Animated group's Russel remixes Redman; 2D collaborating with Massive Attack.

Unlike their animated ancestors the Archies and Josie and the Pussycats, the members of Gorillaz really do have lives outside the confines of your television set.

With their self-titled debut arriving in stores this week, three of the four components of the cartoon group developed by Blur's Damon Albarn and Jamie Hewlett, creator of the "Tank Girl" comic book series, are pursuing side projects.

Albarn said drummer Russel has completed a remix of Redman's "Let's Get Dirty (I Can't Get In Da Club)," the first single off the rapper's latest album, Malpractice; and singer 2D is collaborating with Massive Attack and reggae singer Horace Andy. Meanwhile, bassist Murdoc is contemplating assembling a death-metal band.

The Gorillaz draw on the collective talents of Albarn, Hewlett, producer Dan the Automator, Cibo Matto's Miho Hatori, rapper Del Tha Funky Homosapien, former Talking Heads bassist Tina Weymouth and Cuban jazz singer Ibrahim Ferrer. The creators are cagey about saying exactly who does the work credited to "Russel," "2D" or any members of the band; there's no direct musician-to-cartoon-figure match.

While specifics on the side projects remain undisclosed, the Gorillaz have the freedom to go their separate ways because they actually "live" their lives on the band's official Web site. Much more than a portal for band bios, photos and other expected Internet trappings, the site offers voyeuristic glimpses into the group's studio, as well as their individual bedrooms, where users can snoop through the band members' computers to read personal e-mails and find out about upcoming endeavors.

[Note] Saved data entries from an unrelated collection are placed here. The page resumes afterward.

Relaxed structures from a DFT study of these cases:
- (1-ethyl-1,4-cyclohexadiene)(ethylbenzene)ruthenium adsorbed on a full inhibitor layer of acetylacetone (enol) (bound by Hacac → C5H7O2* + ½ H2; 3.4 per nm²) on bare TiN(100)
- the reaction [C5H7O2]* + Ru(PhEt)(Et-chd) → [C5H7O2]Ru(PhEt)* + Et-chd (Ru(PhEt)(Et-chd) = (1-ethyl-1,4-cyclohexadiene)(ethylbenzene)ruthenium) at a full inhibitor layer of acetylacetone (enol) (bound by Hacac → C5H7O2* + ½ H2; 3.4 per nm²) on bare TiN(100)
- the reaction Ru(PhEt)(Et-chd) → Ru(PhEt)* + Et-chd* (Ru(PhEt)(Et-chd) = (1-ethyl-1,4-cyclohexadiene)(ethylbenzene)ruthenium) at a full inhibitor layer of acetylacetone (enol) (bound by Hacac → C5H7O2* + ½ H2; 3.4 per nm²) on bare TiN(100)
- (1-ethyl-1,4-cyclohexadiene)(ethylbenzene)ruthenium adsorbed on a full inhibitor layer of acetylacetone (enol) (bound by Hacac → C5H7O2* + ½ H2; 3.4 per nm²), less one molecule per cell, on bare TiN(100)
- the reaction [C5H7O2]* + Ru(PhEt)(Et-chd) → [C5H7O2]Ru(PhEt)* + Et-chd (Ru(PhEt)(Et-chd) = (1-ethyl-1,4-cyclohexadiene)(ethylbenzene)ruthenium) at a full inhibitor layer of acetylacetone (enol) (bound by Hacac → C5H7O2* + ½ H2; 3.4 per nm²), less one molecule per cell, on bare TiN(100)

They can include metastable forms and reference structures, such as a clean host or a free molecule. Learned potentials proposed many of the starting structures, and made any amorphous part.

A slab (C33H45N80O10RuTi80), relaxed in r2SCAN+rVV10 with the first 80 atoms held:
249
Lattice="13.3585 0 0 0 13.3585 0 0 0 30" pbc="T T F"
N 0 0 6
N 6.679 0 6
Ti 4.676 0.668 6
Ti 11.355 0.668 6
N 2.672 1.336 6
N 9.351 1.336 6
Ti 0.668 2.004 6
Ti 7.347 2.004 6
N 5.343 2.672 6
N 12.023 2.672 6
Ti 3.34 3.34 6
Ti 10.019 3.34 6
N 1.336 4.008 6
N 8.015 4.008 6
Ti 6.011 4.676 6
Ti 12.691 4.676 6
N 4.008 5.343 6
N 10.687 5.343 6
Ti 2.004 6.011 6
Ti 8.683 6.011 6
N 0 6.679 6
N 6.679 6.679 6
Ti 4.676 7.347 6
Ti 11.355 7.347 6
N 2.672 8.015 6
N 9.351 8.015 6
Ti 0.668 8.683 6
Ti 7.347 8.683 6
N 5.343 9.351 6
N 12.023 9.351 6
Ti 3.34 10.019 6
Ti 10.019 10.019 6
N 1.336 10.687 6
N 8.015 10.687 6
Ti 6.011 11.355 6
Ti 12.691 11.355 6
N 4.008 12.023 6
N 10.687 12.023 6
Ti 2.004 12.691 6
Ti 8.683 12.691 6
Ti 0 0 8.112
Ti 6.679 0 8.112
N 4.676 0.668 8.112
N 11.355 0.668 8.112
Ti 2.672 1.336 8.112
Ti 9.351 1.336 8.112
N 0.668 2.004 8.112
N 7.347 2.004 8.112
Ti 5.343 2.672 8.112
Ti 12.023 2.672 8.112
N 3.34 3.34 8.112
N 10.019 3.34 8.112
Ti 1.336 4.008 8.112
Ti 8.015 4.008 8.112
N 6.011 4.676 8.112
N 12.691 4.676 8.112
Ti 4.008 5.343 8.112
Ti 10.687 5.343 8.112
N 2.004 6.011 8.112
N 8.683 6.011 8.112
Ti 0 6.679 8.112
Ti 6.679 6.679 8.112
N 4.676 7.347 8.112
N 11.355 7.347 8.112
Ti 2.672 8.015 8.112
Ti 9.351 8.015 8.112
N 0.668 8.683 8.112
N 7.347 8.683 8.112
Ti 5.343 9.351 8.112
Ti 12.023 9.351 8.112
N 3.34 10.019 8.112
N 10.019 10.019 8.112
Ti 1.336 10.687 8.112
Ti 8.015 10.687 8.112
N 6.011 11.355 8.112
N 12.691 11.355 8.112
Ti 4.008 12.023 8.112
Ti 10.687 12.023 8.112
N 2.004 12.691 8.112
N 8.683 12.691 8.112
N 0 0.002 10.241
N 6.678 0.006 10.241
Ti 4.643 0.663 10.224
Ti 11.317 0.653 10.224
Ti 0.7 2.005 10.228
Ti 7.375 2.017 10.238
N 5.343 2.676 10.24
N 12.021 2.669 10.236
Ti 3.314 3.333 10.24
Ti 9.99 3.331 10.229
Ti 6.042 4.697 10.217
Ti 12.722 4.681 10.216
N 4.006 5.34 10.248
N 10.687 5.338 10.243
Ti 1.981 6.023 10.235
Ti 8.654 5.995 10.213
Ti 4.672 7.349 10.236
Ti 11.38 7.34 10.224
N 9.36 8.013 10.235
Ti 0.693 8.673 10.228
Ti 7.341 8.651 10.203
N 12.03 9.349 10.236
N 5.339 9.35 10.24
Ti 3.32 10.026 10.229
Ti 10.026 10.047 10.207
N 8.009 10.687 10.236
Ti 12.696 11.349 10.226
Ti 5.99 11.359 10.222
Ti 2.033 12.683 10.226
Ti 8.711 12.707 10.217
N 2.673 1.334 10.27
N 9.35 1.339 10.269
N 1.337 4.01 10.263
N 8.014 4.007 10.268
N 0 6.683 10.257
N 6.672 6.682 10.262
N 2.678 8.014 10.272
N 1.333 10.687 10.262
N 4.011 12.018 10.261
N 10.694 12.021 10.257
Ti 5.34 2.671 12.222
Ti 12.014 2.668 12.208
Ti 10.687 5.348 12.223
Ti 4.007 5.357 12.232
Ti 9.353 8.014 12.21
Ti 5.35 9.343 12.227
Ti 12.021 9.351 12.219
Ti 8.021 10.683 12.208
Ti 13.354 13.348 12.215
Ti 6.68 13.351 12.216
N 4.699 0.67 12.323
N 11.378 0.67 12.329
N 0.651 1.993 12.333
N 7.332 1.999 12.344
N 5.992 4.677 12.304
N 12.663 4.668 12.299
N 2.019 6.005 12.32
N 8.712 6.024 12.32
N 0.653 8.688 12.299
N 7.361 8.701 12.33
N 3.355 10.009 12.306
N 10.012 9.994 12.336
N 6.039 11.343 12.349
N 12.687 11.353 12.321
N 1.99 12.696 12.301
N 8.661 12.677 12.317
Ti 2.671 1.322 12.433
Ti 9.352 1.329 12.437
N 3.354 3.352 12.372
N 10.03 3.356 12.362
Ti 1.342 3.993 12.392
Ti 8.012 4.014 12.422
Ti 0.01 6.67 12.39
N 4.679 7.344 12.35
N 11.334 7.352 12.353
Ti 2.664 8.032 12.445
Ti 1.339 10.692 12.42
Ti 4.009 12.019 12.411
Ti 10.683 12.02 12.415
Ti 6.705 6.684 12.477
O 2.754 1.239 14.43
O 9.46 1.235 14.406
O 1.016 4.099 14.385
O 7.726 4.163 14.442
O 6.787 6.742 14.375
O 13.284 6.708 14.382
O 2.534 8.096 14.407
O 1.314 10.709 14.357
O 4.042 12.021 14.36
O 10.628 11.974 14.365
H 5.377 2.126 14.554
H 12.126 2.154 14.787
H 0.457 1.77 15.146
H 7.042 1.775 15.052
C 0.022 3.873 15.142
C 6.589 3.866 15.092
C 6.19 2.427 15.239
C 12.995 2.437 15.402
C 6.141 6.288 15.442
C 12.685 6.25 15.401
C 5.714 4.906 15.514
H 4.613 7.739 15.456
C 9.767 1.133 15.637
C 3.185 1.198 15.626
C 2.128 8.155 15.61
C 1.267 10.517 15.61
C 10.523 12.105 15.624
C 4.259 12.288 15.58
C 12.624 4.892 15.741
H 11.26 7.798 15.667
H 10.082 3.216 15.883
H 2.85 3.294 15.865
H 2.714 6.111 15.871
H 5.919 10.989 15.885
H 13.298 12.155 15.953
H 4.838 4.64 16.097
C 5.389 7.379 16.136
H 11.75 10.419 16.095
C 3.882 0.126 16.201
H 5.792 2.238 16.236
C 1.609 9.307 16.225
H 10.023 10.131 16.218
C 12.021 7.282 16.261
H 6.067 8.208 16.332
H 4.365 10.306 16.347
C 10.181 13.302 16.26
H 12.672 2.285 16.433
C 9.654 2.385 16.448
C 2.246 6.907 16.447
C 10.808 10.865 16.423
C 4.964 11.221 16.367
C 0.803 11.688 16.431
C 2.897 2.401 16.489
H 11.952 4.607 16.541
H 12.766 8.04 16.52
H 1.6 12.437 16.457
H 8.598 2.659 16.608
Ru 7.567 5.007 16.58
H 9.481 7.22 16.667
H 1.26 6.562 16.765
H 1.919 2.291 16.968
H 4.948 7.057 17.075
H 7.984 9.385 17.068
H 4.153 0.235 17.244
H 11.576 6.874 17.165
H 3.638 2.519 17.28
C 8.803 6.722 17.348
H 1.437 9.24 17.293
H 10.267 13.325 17.34
H 10.137 2.3 17.423
H 2.82 7.101 17.354
H 5.144 11.513 17.4
H 10.841 11.05 17.496
H 0.553 11.408 17.454
H 10.161 5.008 17.701
C 9.191 5.452 17.89
C 7.888 7.56 18.129
C 8.083 9.043 18.11
H 9.122 9.27 18.381
C 8.156 4.755 18.569
C 6.892 5.445 18.614
H 6.094 9.641 18.726
C 6.928 6.896 18.801
H 7.316 10.903 18.9
H 8.285 3.75 18.955
H 6.05 4.894 19.021
C 7.134 9.831 18.997
H 6.202 7.388 19.437
H 7.261 9.56 20.047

"We wanted to create an environment where, instead of having a Web site where you just download pages of information, we wanted to have a building that you could go into," Hewlett said last week of the virtual haunt. "[Something where] you could sort of hang out, so you could be a part of it. Hang out with the characters, listen to the music, watch videos, look at their computers, go in their bedrooms ... You can go and leave your graffiti in the toilet — do stuff like that. There's so much stuff you can do on it, it's ridiculous now."

And as much as users can interact with Gorillaz, the band members are prone to communicate right back.

"Kids would be in the chat room, just chatting away and then Murdoc will suddenly come on and talk to them," Hewlett explained. "And the kids would be like, 'Wow, that's cool.' "

"It's constantly changing and evolving," Albarn said. "The band reacts to its audience in a way I don't think any other band could do without getting really involved and it all becoming very messy."

Working with his eclectic brainchild allows Albarn the musical freedom he isn't afforded while under Blur's media-imposed Brit-pop limitations. So without his face attached to 2D's voice, Gorillaz are free to explore musical terrain populated by such non-Brit nuances as hip-hop beats, rhymes and scratches.

"There are no boundaries [with Gorillaz] and the Internet is the perfect place for that," Albarn said. "If you've got an imagination, then your audience has probably got more imagination than yourself, because they're a collective and you're one person. So you just all feed off of each other and I think that's the way forward.

"What you have to do is switch your head in a way to kind of forget there are human beings involved, and just enjoy the ride."